Lavigne recently presented her paper and opened the conversation recently as part of RDC’s Homegrown speaker series, highlighting some of the RDC faculty’s research.
Lavigne specializes in communication and media studies with a particular interest in gender and queer studies and race studies.
Her paper was published in 2009 and she won a faculty scholarship recognition award a year later. “One of the things that struck me when CSI came out was this very patriarchal nuclear family structure where you have the straight white male in charge,” Lavigne said. “You have this straight white female second in command.”
She noticed the stereotypical depictions throughout the casting, including the secondary characters who were only on the screen for a few minutes, for example, as a suspect in a crime.
Lavigne said the writers did not have time to develop them into complex characters so they used a lot of stereotypes as sort of shorthand to move the plot along.
“Which is why you get episodes where suddenly they are in the ghetto and they are surrounded by black youth, stereotypes like this,” she said.
“The only way to get around that is to allow more diversity in the regular characters. We need to see gay detectives on TV. We need to see women in charge rather than answering to the patriarch father figure. That’s the kind of change that I’m really talking about.”
Lavigne said she noticed this format in the original series and again when CSI: Miami debuted in 2002 and CSI: New York followed in 2004.
“At that point, I thought this is getting blatantly repetitive where they are just using the same structure over and over again,” said Lavigne. “That was when I started paying more attention.”
Lavigne said she was surprised at the blatant sexualization of women’s bodies in the show. There are 15 episodes in Season 5 where women are killed and in 12 episodes, they are found in lingerie or party dresses.
“They are lying on the bed,” said Lavigne. “They are in their mid-20s. They are thin and attractive. Their bodies are displayed for the viewer. There is a really uncomfortable necrophilia element. There’s even an episode where the coroner comments on how beautiful the body is.”
Lavigne said it’s important to pay attention to what is shown on television and to take a step beyond just watching for entertainment value and to think about the larger message. She said we should start thinking about what kind of stereotypes are showing up and what are not on the screen.
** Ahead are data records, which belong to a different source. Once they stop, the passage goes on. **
Simulation summary

[HSE] β-silicon nitride (space group P63/m), Si-site Au, charge +1, spin 1, about C1 symmetry, nucleus: Au with 4 N at 1.94 to 2.14 Å, part of the defect, 1.94 Å from the atom with the most spin (remark: transition-metal guests' couplings missed their lab check; the orbital term is left out, and may be large): principal ¹⁹⁷Au hyperfine value (smallest in size) = -63.9 MHz, principal ¹⁹⁷Au hyperfine value (middle in size) = -87.5 MHz, principal ¹⁹⁷Au hyperfine value (largest in size) = -95.8 MHz, core-polarization part of the isotropic ¹⁹⁷Au hyperfine coupling = -26.1 MHz
[HSE] diamond cubic silicon (space group Fd-3m), substitutional Au impurity, charge +1, spin 1, about Cs symmetry, nucleus: Au with 4 Si at 2.44 to 2.47 Å, part of the defect and with the most spin (remark: transition-metal guests' couplings missed their lab check; the ground state is unsure; the orbital term is left out, and may be large): principal ¹⁹⁷Au hyperfine value (smallest in size) = -32.0 MHz, principal ¹⁹⁷Au hyperfine value (middle in size) = -33.8 MHz, principal ¹⁹⁷Au hyperfine value (largest in size) = -60.0 MHz, core-polarization part of the isotropic ¹⁹⁷Au hyperfine coupling = -2.66 MHz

r²SCAN gives Cu(Hg) (next to 2 Se and 2 Te) in MgHg3Se2Te2 [Pmm2] (1/12 substitution) a substitutional energy of 0.47 eV. PET-OMAD-S (machine-learned potential) gives Ge(Ga) in ScGaAl [P-6m2] (1/12 substitution) a substitutional energy of 0.09 eV. HSE06 predicts that S substituting for O in La5B2N4O2 [P-1] (1 in 4) has a substitutional energy of 1.89 eV. PET-OMat-S (machine-learned potential) gives La substituting for Gd (site 2 of 3) in monoclinic Gd2O3 [C2/m] (1 in 12) a substitutional energy of 0.15 eV. r²SCAN predicts that Zr substituting for Hf in HfNi2B2 [I4/mmm] (1 in 5) has a substitutional energy of 0.05 eV. vdW-DF3-opt1 gives W(Ta) in TaRuPt2 [P4/mmm] (1/8 substitution) (remark: doubtful: it includes the strain energy of another functional's geometry) a substitutional energy of 1.77 eV. HSE06 gives Ir(Ca) in ilmenite-type CaSnO3 (1/8 substitution) (remark: doubtful: it includes the strain energy of another functional's geometry) a substitutional energy of 9.02 eV. SevenNet-l3i5 (machine-learned potential) gives Cl(O) (site 3 of 4) in Ba2LaCu3O7 [P4mm] (1/28 substitution) a substitutional energy of 1.33 eV.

DFT results

double perovskite Ba<sub>2</sub>CaWO<sub>6</sub> in No. 225 was studied in r2SCAN+U, where its shear modulus equals 71 GPa and its Young's modulus equals 179 GPa.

DFT results

Task: estimate the r2SCAN meta-GGA result for Sn2Pb2S3Se (Pmmm).
Answer: maximum zone-centre phonon frequency ω_max of the modelled cell 207.3 cm^-1

Q: What does r2SCAN meta-GGA give for RbFeS2 (C2/c)?
A: The maximum zone-centre phonon frequency ω_max of the modelled cell is 395.7 cm^-1 and the largest local spin magnetic moment μ_spin is 3.352 μ_B.
In experiments on RbFeS2 (C2/c), the ordered moment is 1.8 μB (powder, for Fe, neutron diffraction).

Q: What does r2SCAN meta-GGA give for AgTlSnClF5 (P1)?
A: The maximum zone-centre phonon frequency ω_max of the modelled cell is 539.8 cm^-1 and the mixing energy relative to AgTlSnF6 and AgTlSnCl6 in the P312 structure is -12.56 meV/atom.

Q: What does optB88-vdW give for MgHgGe2As4 (No. 82)?
A: The maximum zone-centre phonon frequency ω_max of the modelled cell is 296.6 cm^-1.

{"compound": "wolframite-type indium vanadate", "space_group": "P2/c, No. 13", "method": "DFT-HSE06", "calculated electronic band gap [eV]": 3.04}
{"compound": "ordered In0.25Ga0.75P0.75As0.25", "space_group": "Amm2, No. 38", "system": "uniaxially strained by -0.5% along [001]", "method": "DFT-HSE06", "calculated electronic band gap [eV]": 1.74}
{"compound": "V4Ta2C3", "space_group": "P3m1, No. 156", "method": "vdW-DF3-opt1", "calculated electronic band gap [eV]": 0.00}
{"compound": "BaHfP2O8", "space_group": "P-3m1", "method": "HISS", "calculated electronic band gap [eV]": 7.21}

First-principles data

HSE06@PBE predicts that tetragonal Ba2PbWO6 (I4/m) has a calculated energy gap of 3.25 eV.

DFT-r2SCAN predicts that monoclinic In3GaTe4 (Cm) has a calculated energy gap of 0.31 eV.

mBJ gives tetragonal KLi2AuO2 (I4mm) (+1.5% uniaxial strain along [110], other dimensions held) a calculated energy gap of 3.96 eV.

DFT-PBEsol predicts that In4TeSe2S (Fmm2) (-1% biaxial strain in the (001) plane) has a calculated energy gap of 0.00 eV.

DFT-PBE gives trigonal Zn2SSe (P3m1) (P3m1 order with 38% unlike pairs) a calculated energy gap of 1.52 eV.

HSE06@PBE gives trigonal AgSbSeTe (P3m1) (+1% biaxial strain in the (0001) plane) (remark: doubtful: the step to a band edge, which was taken from another method's bands, may not hold here) a calculated energy gap of 0.53 eV.

DFT-PBEsol predicts that CsLuScCAs (P42mc) has a calculated energy gap of 0.48 eV.

DFT-PBE gives hexagonal LaOs3Pb2 (P6/mmm) a calculated energy gap of 0.00 eV.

“There is no iteration of CSI that has a gay detective for example,” she said. “Wouldn’t it be nice to see an example of that once in a while? I think we need to continue to pay attention to it. CSI is probably going off the air in the next year or two but we still have Bones, Castle and the Mentalist and Law and Order.”
Lavigne said there are some new shows that are changing the dynamics, mostly niche cable shows, but they are not showing up on the larger networks like CBS, ABC or NBC, which flood the Canadian airwaves.
“Networks do not like taking chances,” said Lavigne. “They like making money, which means they have a tendency to copy everything that has been successful in the past, which is why we get Law and Order: SVU and Law and Order: Missing Pets. I don’t think they are going to change it until audiences start indicating they would like to see a change.”